Zero crossing detect circuits are used to indicate the point at which an AC signal swings from positive to negative swinging through its zero volt point.
This might be to allow the switching of current or audio at a nice place to prevent interference or current surges etc.
These are my thoughts on a really simple ZCD circuit which I got down to three components! I used a dual opto-coupler with 2.5Kv isolation, a big resistor to drive its LEDs via the mains and then paralleled the transistor outputs. Remember Mains is usually given as RMS which means you'll need to divide by 0.7071 to get the peak voltage you can expect on the input. In the UK, Mains is 240v RMS which gives about 340v peak. The main resistor is 150K which gives about 2.2mA maximum at 340v. But the power dissipated across it is about 0.77W. for long term use you should be looking at a 1Watt resistor here. I didn't have a 1W device so for the sake of the test and as it was only for a few minutes I used a 0.5W resistor. It does get noticably warm during 10 minutes of use at mains power so my fears are justified here - DON'T TEST THIS WITH THE POWER ON!!!

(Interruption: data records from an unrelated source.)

Within MACE-MPA-0 (machine-learned potential), YNbO$_4$ (yttrium niobate) in P2$_1$, No. 4 is found to have a polycrystalline shear modulus in the Voigt-Reuss-Hill approximation of 63.29 GPa, a Young's modulus (Voigt–Reuss–Hill average) of 163.2 GPa, a ν$_{VRH}$ of 0.290, an aggregate compressional wave velocity V$_P$ of 6.275 km s⁻¹, a polycrystalline shear wave velocity of 3.414 km s⁻¹ and a θ$_D$ from elastic constants of 488.2 K.
SnRbCsI$_6$ in F$\bar{4}$3m, No. 216 was studied in DFT-LDA (remark: doubtful), where its polycrystalline shear modulus in the Voigt-Reuss-Hill approximation equals 6.85 GPa, its Young's modulus (Voigt–Reuss–Hill average) equals 18.77 GPa and its ν$_{VRH}$ equals 0.371.
Within Stillinger-Weber (force field), HgCd$_2$Zn$_3$S$_6$ in Pm, No. 6 is found to have a polycrystalline shear modulus in the Voigt-Reuss-Hill approximation of 29.53 GPa, a Young's modulus (Voigt–Reuss–Hill average) of 78.35 GPa, a maximum zone-centre phonon frequency ω$_{max}$ of the modelled cell of 447.7 cm⁻¹, a Cd$_5$HgS$_6$–Zn$_5$HgS$_6$ mixing energy (Pm endmembers as reference) of 11.39 meV/atom, a ν$_{VRH}$ of 0.326 and an aggregate compressional wave velocity V$_P$ of 4.754 km s⁻¹.
Within MACE-MPA-0 (machine-learned potential), SnGeSi$_2$O$_8$ in C2, No. 5 is found to have a polycrystalline shear modulus in the Voigt-Reuss-Hill approximation of 24.59 GPa, a Young's modulus (Voigt–Reuss–Hill average) of 50.40 GPa, a maximum zone-centre phonon frequency ω$_{max}$ of the modelled cell of 1042 cm⁻¹ and a GeSiO$_4$–SnSiO$_4$ mixing energy (C2221 endmembers as reference) of -0.806 meV/atom.
CuCoSi$_2$ in Pmn2$_1$, No. 31 was studied in SevenNet-0 (machine-learned potential) (remark: doubtful: it relaxed to a cell whose proportions differ from the given one's by over 8%), where its polycrystalline shear modulus in the Voigt-Reuss-Hill approximation equals 42.15 GPa and its Young's modulus (Voigt–Reuss–Hill average) equals 115.1 GPa.
Within EAM (force field), Zr2WMoAl12 in Pmmm (remark: doubtful: it relaxed to a cell whose proportions differ from the given one's by over 8%) is found to have a polycrystalline shear modulus in the Voigt-Reuss-Hill approximation of 12.95 GPa, a Young's modulus (Voigt–Reuss–Hill average) of 36.90 GPa, a maximum zone-centre phonon frequency ω$_{max}$ of the modelled cell of 270.3 cm⁻¹, a ν$_{VRH}$ of 0.424, an aggregate compressional wave velocity V$_P$ of 4.603 km s⁻¹ and a polycrystalline shear wave velocity of 1.668 km s⁻¹.
Zn$_3$Cd$_2$S$_4$Se in R3m, No. 160 was studied in Stillinger-Weber (force field), where its polycrystalline shear modulus in the Voigt-Reuss-Hill approximation equals 38.22 GPa, its Young's modulus (Voigt–Reuss–Hill average) equals 98.24 GPa, its elastic modulus C$_{11}$ equals 128.7 GPa, its elastic modulus C$_{12}$ equals 50.46 GPa, its elastic modulus C$_{13}$ equals 47.69 GPa and its elastic modulus C$_{33}$ equals 137.4 GPa.
Within rev-vdW-DF2, cubic perovskite CsCdBr3 in Pm-3m is found to have a polycrystalline shear modulus in the Voigt-Reuss-Hill approximation of 14.18 GPa, a Young's modulus (Voigt–Reuss–Hill average) of 36.46 GPa, an elastic modulus C$_{11}$ of 52.95 GPa, an elastic modulus C$_{12}$ of 16.04 GPa, an elastic modulus C$_{44}$ of 11.88 GPa and a ν$_{VRH}$ of 0.286. As measured, CsCdBr3 (P63/mmc) has a shear modulus of 4.5 GPa (G44 = G55, approximate).
Within MACE-MPA-0 (machine-learned potential), Ga4AlPAs4 in I-4m2 is found to have a polycrystalline shear modulus in the Voigt-Reuss-Hill approximation of 36.91 GPa, a Young's modulus (Voigt–Reuss–Hill average) of 94.65 GPa, an elastic modulus C$_{11}$ of 130.6 GPa, an elastic modulus C$_{12}$ of 32.42 GPa, an elastic modulus C$_{13}$ of 56.26 GPa and an elastic modulus C$_{33}$ of 100.5 GPa.
TiHfSi$_2$Ge$_2$ in P2, No. 3 was studied in PET-OMat-S (machine-learned potential), where its polycrystalline shear modulus in the Voigt-Reuss-Hill approximation equals 83.66 GPa, its Young's modulus (Voigt–Reuss–Hill average) equals 204.0 GPa, its maximum zone-centre phonon frequency ω$_{max}$ of the modelled cell equals 359.3 cm⁻¹, its ν$_{VRH}$ equals 0.219, its aggregate compressional wave velocity V$_P$ equals 5.639 km s⁻¹ and its polycrystalline shear wave velocity equals 3.382 km s⁻¹.
Within DFT-LDA, WOSe in P$\bar{6}$m2, No. 187 (remark: doubtful) is found to have a polycrystalline shear modulus in the Voigt-Reuss-Hill approximation of 30.67 GPa, a Young's modulus (Voigt–Reuss–Hill average) of 82.58 GPa, an elastic modulus C$_{11}$ of 275.7 GPa, an elastic modulus C$_{12}$ of 184.8 GPa, an elastic modulus C$_{13}$ of 27.00 GPa and an elastic modulus C$_{33}$ of 63.09 GPa.
PdAgCo$_5$ in P2$_1$/m, No. 11 was studied in EAM (force field), where its polycrystalline shear modulus in the Voigt-Reuss-Hill approximation equals 55.88 GPa, its Young's modulus (Voigt–Reuss–Hill average) equals 150.9 GPa, its maximum zone-centre phonon frequency ω$_{max}$ of the modelled cell equals 290.9 cm⁻¹, its Co$_5$Pd$_2$–Co$_5$Ag$_2$ mixing energy (R$\bar{3}$m endmembers as reference) equals 12.26 meV/atom, its ν$_{VRH}$ equals 0.351 and its aggregate compressional wave velocity V$_P$ equals 5.059 km s⁻¹.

For the later tests I operated this with 20V P-P and it was good to 1Khz... the pulses tend to flatten out a lot above that. If you want faster edges on your pulse, you could place the output onto the base of a small transistor which would then form a Darlington pair with the two in the opto-coupler. This transistor would "saturate" at about 0.6v which would sharpen the edge and make it much more responsive to the changing voltage - I haven't tried this though as I was more interested in getting a tiny component count. You might like try/comment... Best pulse shaping would be achieved with a Scmitt trigger device, either an inverter or similar or straight into a Schmitt input on a micro-controller.
Here's the crazy simple schematic:
and here is my quick knock-up on a breadboard
This produces a nice pulse of 800uS (Vcc=3.3v) and 1mS (Vcc=5v) - not exactly square but definitely good enough to be seen and not a terribly slow rise time.
and here is a photo of the AC waveform with the pulses added together - I had to do it like this because my camera exposure was too quick and wouldn't capture both traces. The pulse edges seem to be around the 2v mark - which is to be expected from the opto-coupler.